How do the lines below between the ones holding "3. Si5Sn (P3m1): BLYP" and "19. HfThI8 (I-4m2): EV93", inclusive, read? Give them again exactly, with no other lines.

-- Opening Marker --

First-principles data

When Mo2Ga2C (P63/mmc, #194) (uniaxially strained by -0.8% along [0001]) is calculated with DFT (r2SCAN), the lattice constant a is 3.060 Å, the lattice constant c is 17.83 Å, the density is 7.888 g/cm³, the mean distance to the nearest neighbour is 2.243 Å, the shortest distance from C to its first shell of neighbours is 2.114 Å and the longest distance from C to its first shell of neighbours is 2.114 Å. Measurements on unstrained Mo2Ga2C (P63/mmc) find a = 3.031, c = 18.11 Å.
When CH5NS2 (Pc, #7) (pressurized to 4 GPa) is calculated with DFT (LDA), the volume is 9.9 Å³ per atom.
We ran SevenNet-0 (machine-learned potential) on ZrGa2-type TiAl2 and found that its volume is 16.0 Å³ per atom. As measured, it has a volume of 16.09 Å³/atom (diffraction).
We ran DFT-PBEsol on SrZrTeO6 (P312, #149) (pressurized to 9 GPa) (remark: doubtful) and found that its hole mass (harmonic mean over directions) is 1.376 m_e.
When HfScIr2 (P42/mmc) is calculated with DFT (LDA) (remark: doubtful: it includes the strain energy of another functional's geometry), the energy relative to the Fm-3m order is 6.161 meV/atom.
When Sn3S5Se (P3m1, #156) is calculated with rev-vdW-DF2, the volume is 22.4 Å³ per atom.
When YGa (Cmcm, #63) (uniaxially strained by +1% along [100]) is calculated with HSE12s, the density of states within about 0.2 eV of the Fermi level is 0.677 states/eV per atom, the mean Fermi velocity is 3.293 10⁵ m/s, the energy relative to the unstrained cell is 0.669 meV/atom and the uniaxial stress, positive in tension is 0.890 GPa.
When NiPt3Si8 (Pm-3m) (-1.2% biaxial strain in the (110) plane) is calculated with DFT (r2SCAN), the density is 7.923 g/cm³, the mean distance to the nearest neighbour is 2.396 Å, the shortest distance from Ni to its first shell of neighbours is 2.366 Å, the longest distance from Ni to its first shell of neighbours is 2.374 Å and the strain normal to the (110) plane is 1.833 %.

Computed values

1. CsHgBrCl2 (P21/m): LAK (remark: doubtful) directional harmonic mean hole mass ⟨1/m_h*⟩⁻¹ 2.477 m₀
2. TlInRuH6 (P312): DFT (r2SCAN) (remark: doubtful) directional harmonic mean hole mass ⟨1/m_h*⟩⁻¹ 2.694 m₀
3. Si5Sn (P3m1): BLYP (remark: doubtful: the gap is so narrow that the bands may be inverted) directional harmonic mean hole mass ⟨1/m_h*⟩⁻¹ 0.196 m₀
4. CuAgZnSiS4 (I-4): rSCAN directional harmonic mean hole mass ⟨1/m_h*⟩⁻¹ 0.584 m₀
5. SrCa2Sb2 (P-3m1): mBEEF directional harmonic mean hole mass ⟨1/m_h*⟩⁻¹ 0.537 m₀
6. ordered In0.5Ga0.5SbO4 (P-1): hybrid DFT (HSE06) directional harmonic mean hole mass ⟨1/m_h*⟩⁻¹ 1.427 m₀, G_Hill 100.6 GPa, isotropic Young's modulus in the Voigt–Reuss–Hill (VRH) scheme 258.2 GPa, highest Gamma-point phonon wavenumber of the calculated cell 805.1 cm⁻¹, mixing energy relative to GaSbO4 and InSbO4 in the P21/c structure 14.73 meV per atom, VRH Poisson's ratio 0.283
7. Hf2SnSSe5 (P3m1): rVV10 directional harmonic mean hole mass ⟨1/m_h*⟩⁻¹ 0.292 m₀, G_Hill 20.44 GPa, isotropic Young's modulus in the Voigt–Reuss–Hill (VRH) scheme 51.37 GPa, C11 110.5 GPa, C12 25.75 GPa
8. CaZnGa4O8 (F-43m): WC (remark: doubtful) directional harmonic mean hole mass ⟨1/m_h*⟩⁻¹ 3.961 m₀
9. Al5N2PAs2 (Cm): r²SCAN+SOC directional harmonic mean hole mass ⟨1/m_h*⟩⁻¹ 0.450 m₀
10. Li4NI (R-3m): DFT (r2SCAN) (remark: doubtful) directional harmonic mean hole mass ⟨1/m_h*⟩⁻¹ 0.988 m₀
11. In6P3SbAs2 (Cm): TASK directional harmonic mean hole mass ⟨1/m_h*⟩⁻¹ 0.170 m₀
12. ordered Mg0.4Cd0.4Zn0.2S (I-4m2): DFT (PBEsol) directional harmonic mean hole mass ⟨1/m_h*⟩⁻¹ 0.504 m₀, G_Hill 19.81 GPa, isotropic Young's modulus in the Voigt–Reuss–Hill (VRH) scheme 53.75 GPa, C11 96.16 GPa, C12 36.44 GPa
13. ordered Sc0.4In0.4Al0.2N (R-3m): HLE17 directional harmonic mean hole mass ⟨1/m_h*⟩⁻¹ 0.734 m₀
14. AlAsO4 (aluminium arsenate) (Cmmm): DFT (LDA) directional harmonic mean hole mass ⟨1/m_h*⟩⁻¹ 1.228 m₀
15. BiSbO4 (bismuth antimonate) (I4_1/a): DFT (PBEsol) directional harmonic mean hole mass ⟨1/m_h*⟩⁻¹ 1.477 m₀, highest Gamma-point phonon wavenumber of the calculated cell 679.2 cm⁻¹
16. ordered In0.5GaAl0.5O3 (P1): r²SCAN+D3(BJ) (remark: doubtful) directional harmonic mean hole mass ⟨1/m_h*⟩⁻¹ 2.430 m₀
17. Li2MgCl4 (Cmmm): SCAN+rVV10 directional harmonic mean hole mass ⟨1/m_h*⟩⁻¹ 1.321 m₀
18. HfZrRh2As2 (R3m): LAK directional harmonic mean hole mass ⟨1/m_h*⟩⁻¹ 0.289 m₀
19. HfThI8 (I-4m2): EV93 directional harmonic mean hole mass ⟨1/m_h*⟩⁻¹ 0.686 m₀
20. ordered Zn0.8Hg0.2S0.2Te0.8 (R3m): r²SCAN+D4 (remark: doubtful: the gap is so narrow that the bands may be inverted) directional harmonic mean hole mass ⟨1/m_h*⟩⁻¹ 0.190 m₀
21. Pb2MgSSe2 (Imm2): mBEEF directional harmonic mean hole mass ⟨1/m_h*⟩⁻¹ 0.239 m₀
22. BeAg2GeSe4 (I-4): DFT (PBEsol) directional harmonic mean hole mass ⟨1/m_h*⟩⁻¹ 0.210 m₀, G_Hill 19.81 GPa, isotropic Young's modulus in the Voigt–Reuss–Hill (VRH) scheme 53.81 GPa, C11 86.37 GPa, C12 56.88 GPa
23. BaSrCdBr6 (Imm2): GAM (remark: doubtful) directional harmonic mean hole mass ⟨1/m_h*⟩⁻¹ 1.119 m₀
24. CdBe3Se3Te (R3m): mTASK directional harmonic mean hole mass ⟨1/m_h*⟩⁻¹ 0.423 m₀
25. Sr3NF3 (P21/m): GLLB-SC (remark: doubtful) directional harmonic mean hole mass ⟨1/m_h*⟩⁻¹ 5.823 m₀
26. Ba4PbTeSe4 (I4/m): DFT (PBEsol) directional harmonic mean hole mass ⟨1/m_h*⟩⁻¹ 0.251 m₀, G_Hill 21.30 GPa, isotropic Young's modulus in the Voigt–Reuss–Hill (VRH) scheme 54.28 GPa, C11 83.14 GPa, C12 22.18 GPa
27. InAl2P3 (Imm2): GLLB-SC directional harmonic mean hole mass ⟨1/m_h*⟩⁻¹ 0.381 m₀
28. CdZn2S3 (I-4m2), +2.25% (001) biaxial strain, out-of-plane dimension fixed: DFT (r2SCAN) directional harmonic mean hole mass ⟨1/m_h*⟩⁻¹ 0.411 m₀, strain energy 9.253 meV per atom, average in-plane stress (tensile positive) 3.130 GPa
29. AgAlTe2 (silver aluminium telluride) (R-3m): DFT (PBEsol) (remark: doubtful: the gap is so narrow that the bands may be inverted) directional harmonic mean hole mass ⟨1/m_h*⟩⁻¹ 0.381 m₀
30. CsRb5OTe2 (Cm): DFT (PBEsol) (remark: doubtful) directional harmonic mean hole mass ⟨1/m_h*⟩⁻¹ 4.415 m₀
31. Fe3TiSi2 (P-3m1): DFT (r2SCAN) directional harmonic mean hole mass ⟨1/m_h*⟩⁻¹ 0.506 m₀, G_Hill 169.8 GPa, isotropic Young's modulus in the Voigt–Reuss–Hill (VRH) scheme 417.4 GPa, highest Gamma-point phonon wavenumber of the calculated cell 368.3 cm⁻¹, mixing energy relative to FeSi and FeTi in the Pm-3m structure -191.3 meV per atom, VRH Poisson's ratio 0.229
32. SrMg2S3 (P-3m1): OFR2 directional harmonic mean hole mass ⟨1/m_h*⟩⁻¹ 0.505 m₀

-- Closing Marker --

▶ _EXPECTED ANSWER_:
3. Si5Sn (P3m1): BLYP (remark: doubtful: the gap is so narrow that the bands may be inverted) directional harmonic mean hole mass ⟨1/m_h*⟩⁻¹ 0.196 m₀
4. CuAgZnSiS4 (I-4): rSCAN directional harmonic mean hole mass ⟨1/m_h*⟩⁻¹ 0.584 m₀
5. SrCa2Sb2 (P-3m1): mBEEF directional harmonic mean hole mass ⟨1/m_h*⟩⁻¹ 0.537 m₀
6. ordered In0.5Ga0.5SbO4 (P-1): hybrid DFT (HSE06) directional harmonic mean hole mass ⟨1/m_h*⟩⁻¹ 1.427 m₀, G_Hill 100.6 GPa, isotropic Young's modulus in the Voigt–Reuss–Hill (VRH) scheme 258.2 GPa, highest Gamma-point phonon wavenumber of the calculated cell 805.1 cm⁻¹, mixing energy relative to GaSbO4 and InSbO4 in the P21/c structure 14.73 meV per atom, VRH Poisson's ratio 0.283
7. Hf2SnSSe5 (P3m1): rVV10 directional harmonic mean hole mass ⟨1/m_h*⟩⁻¹ 0.292 m₀, G_Hill 20.44 GPa, isotropic Young's modulus in the Voigt–Reuss–Hill (VRH) scheme 51.37 GPa, C11 110.5 GPa, C12 25.75 GPa
8. CaZnGa4O8 (F-43m): WC (remark: doubtful) directional harmonic mean hole mass ⟨1/m_h*⟩⁻¹ 3.961 m₀
9. Al5N2PAs2 (Cm): r²SCAN+SOC directional harmonic mean hole mass ⟨1/m_h*⟩⁻¹ 0.450 m₀
10. Li4NI (R-3m): DFT (r2SCAN) (remark: doubtful) directional harmonic mean hole mass ⟨1/m_h*⟩⁻¹ 0.988 m₀
11. In6P3SbAs2 (Cm): TASK directional harmonic mean hole mass ⟨1/m_h*⟩⁻¹ 0.170 m₀
12. ordered Mg0.4Cd0.4Zn0.2S (I-4m2): DFT (PBEsol) directional harmonic mean hole mass ⟨1/m_h*⟩⁻¹ 0.504 m₀, G_Hill 19.81 GPa, isotropic Young's modulus in the Voigt–Reuss–Hill (VRH) scheme 53.75 GPa, C11 96.16 GPa, C12 36.44 GPa
13. ordered Sc0.4In0.4Al0.2N (R-3m): HLE17 directional harmonic mean hole mass ⟨1/m_h*⟩⁻¹ 0.734 m₀
14. AlAsO4 (aluminium arsenate) (Cmmm): DFT (LDA) directional harmonic mean hole mass ⟨1/m_h*⟩⁻¹ 1.228 m₀
15. BiSbO4 (bismuth antimonate) (I4_1/a): DFT (PBEsol) directional harmonic mean hole mass ⟨1/m_h*⟩⁻¹ 1.477 m₀, highest Gamma-point phonon wavenumber of the calculated cell 679.2 cm⁻¹
16. ordered In0.5GaAl0.5O3 (P1): r²SCAN+D3(BJ) (remark: doubtful) directional harmonic mean hole mass ⟨1/m_h*⟩⁻¹ 2.430 m₀
17. Li2MgCl4 (Cmmm): SCAN+rVV10 directional harmonic mean hole mass ⟨1/m_h*⟩⁻¹ 1.321 m₀
18. HfZrRh2As2 (R3m): LAK directional harmonic mean hole mass ⟨1/m_h*⟩⁻¹ 0.289 m₀
19. HfThI8 (I-4m2): EV93 directional harmonic mean hole mass ⟨1/m_h*⟩⁻¹ 0.686 m₀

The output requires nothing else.